**EXERCISE PASSAGE**:
* * * * * * *

An introduction to the Bakkavor ready-meal factory

My factory was part of a group of four sites in and around Park Royal in west London. There is my site, Elveden, that produces over a hundred different types of ready- meal; a smaller site called Abbeydale, on the other side of the North Circular, which makes mainly fried Indian snacks plus some pies; and Cumberland, the mothership, produces 80% of the UK’s houmous, plus some ready-meals. All the sites do their own thing but they are connected: there is an internal transport system that ferries items between the sites, and the stock system is shared between the sites so you can see who has got what. This internal transport system also sends the finished goods from the factories to Premier Park, Bakkavor’s nearby warehouse, where they get shipped out to the supermarkets’ own distribution centres.

Across all the sites, up to around 4,000 workers are employed in total. Around 2,100 people are in the union’s bargaining unit (GMB has formal recognition), meaning they are permanent, hourly-paid workers. Another 200-400 would be agency workers, and the rest office or technical staff. The Premier Park warehouse has the fewest workers (around 100) and Cumberland is the largest (around 1500 workers).

Each site has its own management team and its own group of workers. There is some crossover though, as some older employees might have been transferred between sites at some point. Agency workers are also sent to different sites so get an idea of the similarities and differences between them. Many people have family members within the company, either at the same or a different site. The group of internal drivers, who ferry goods around between the sites, have the privileged position of going to the other sites on a daily basis.

* * * * * * *

**EXERCISE INSTRUCTIONS**: According to the passage on the Bakkavor ready-meal factory, which site makes mainly fried Indian snacks plus some pies? Please give its name.

* * * * * * *

Calculated properties

Q: What does r2SCAN meta-GGA give for MnP-type CrP ((100)-plane biaxial strain: -4.5%)?
A: The V/N is 11.4 Å^3/atom.
When unstrained CrP (Pnma) is measured, the volume is 12.47 Å³/atom (diffraction).

Task: estimate the RPBE result for HfO6Pb2Sn in P4/mmm.
Answer: V/N 14.7 Å^3/atom

Task: estimate the DFT (PBE) result for BrCu2KP in I4mm (external pressure of 2 GPa).
Answer: V/N 21.1 Å^3/atom

Q: What does DFT (PBEsol) give for C2CuInO6 in R-3 (external pressure of 4.5 GPa)?
A: The V/N is 9.9 Å^3/atom.

Task: estimate the rev-vdW-DF2 result for MnSb2F12 in P-1.
Answer: V/N 13.8 Å^3/atom
Experiment gives MnSb2F12 (P-1) a volume of 14.37 Å³/atom (diffraction).

Task: estimate the MACE-MPA-0 (machine-learned potential) result for ordered CdSn0.5Ge0.5O3 in R3 ((0001)-plane biaxial strain: +1.6%).
Answer: V/N 12.9 Å^3/atom

Task: estimate the DFT (PBE) result for ordered Si0.125Ge0.875 in P3m1.
Answer: V/N 23.4 Å^3/atom

Q: What does PBE+D3(BJ) give for Se in C2/m?
A: The V/N is 22.0 Å^3/atom.
When Se (P21/c) is measured, the volume is 28.47 Å³/atom (173 K, diffraction).

Q: What does DFT (PBEsol) give for HfTiO4 in I-4m2 (+1% uniaxial strain along [001])?
A: The V/N is 12.6 Å^3/atom.

Task: estimate the CHGNet 0.3.0 (machine-learned potential) result for MoRu11 in Pmm2 (+3% [100] uniaxial strain).
Answer: V/N 14.2 Å^3/atom

Task: estimate the DFT (PBEsol) result for KCu2BN2 in I4/mmm.
Answer: V/N 11.7 Å^3/atom

Q: What does PET-OMat-S (machine-learned potential) give for PW in P-6m2?
A: The V/N is 14.6 Å^3/atom.
Experiment gives PW (Pnma) a volume of 14.39 Å³/atom (diffraction).

Q: What does r2SCAN meta-GGA give for diamond cubic Sn?
A: The V/N is 35.4 Å^3/atom.
In the lab, it shows a volume of 34.19 Å³/atom (diffraction).

Task: estimate the DFT-LDA result for SrNbO3 in P4/mbm.
Answer: V/N 12.6 Å^3/atom
As measured, SrNbO3 (Pnma) has a volume of 13.07 Å³/atom (diffraction).

Task: estimate the GFN1-xTB (tight binding) result for Sn4SiGe3 in P3m1.
Answer: V/N 28.1 Å^3/atom

Q: What does SevenNet-l3i5 (machine-learned potential) give for HfO5S in Pnma?
A: The V/N is 16.0 Å^3/atom.

Task: estimate the DFT (PBEsol) result for InCoTeSe in P3m1.
Answer: V/N 22.2 Å^3/atom

Task: estimate the DFT (PBE) result for CuO3Pb2 in Immm.
Answer: V/N 15.6 Å^3/atom

Task: estimate the rSCAN result for cubic perovskite RbMgF3 in Pm-3m.
Answer: V/N 13.3 Å^3/atom

Task: estimate the PET-OMAD-S (machine-learned potential) result for AsCaO6V in Cm ((001)-plane biaxial strain: +0.5%).
Answer: V/N 14.7 Å^3/atom

Task: estimate the PET-OMat-S (machine-learned potential) result for ordered PdGe0.5Si0.5 in P2_1 ((001)-plane biaxial strain: -2.4%).
Answer: V/N 15.9 Å^3/atom

Task: estimate the DFT (PBE) result for N2SiZn in P3m1.
Answer: V/N 10.8 Å^3/atom

Task: estimate the DFT-LDA result for BiO6ScSn2 in P4/mmm.
Answer: V/N 13.7 Å^3/atom

Q: What does PET-OMAD-S (machine-learned potential) give for C2NbSi2Ti3 in Pmm2 ((010)-plane biaxial strain: +0.5%)?
A: The V/N is 13.6 Å^3/atom.

Task: estimate the MACE-MPA-0 (machine-learned potential) result for AlGaO3 in R3c (+1% biaxial strain in the (11-20) plane).
Answer: V/N 9.4 Å^3/atom

Task: estimate the DFT (PBEsol) result for B2 AgLi.
Answer: V/N 15.2 Å^3/atom
Experimentally, it has a volume of 15.90 Å³/atom (diffraction).

Q: What does DFT (PBEsol) give for ordered K0.5Li0.5BiO3 in R32 (external pressure of 6 GPa)?
A: The V/N is 12.9 Å^3/atom.

Q: What does DFT (PBEsol) give for LiMg in P-6m2 ((10-10)-plane biaxial strain: -0.75%)?
A: The V/N is 20.9 Å^3/atom.

Task: estimate the GFN1-xTB (tight binding) result for GeSi7 in P3m1.
Answer: V/N 22.2 Å^3/atom

Q: What does DFT (PBE) give for ordered MgS0.5Se0.5 in P3m1 (external pressure of 1 GPa)?
A: The V/N is 24.4 Å^3/atom.

Task: estimate the CHGNet 0.3.0 (machine-learned potential) result for FeGe2 in Fmmm ((001)-plane biaxial strain: -1%).
Answer: V/N 14.3 Å^3/atom

Q: What does DFT (PBE) give for CNTaZr in P3m1 (-1.2% [1-100] uniaxial strain)?
A: The V/N is 11.9 Å^3/atom.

* * * * * * *

**WRITTEN ANSWER**: Abbeydale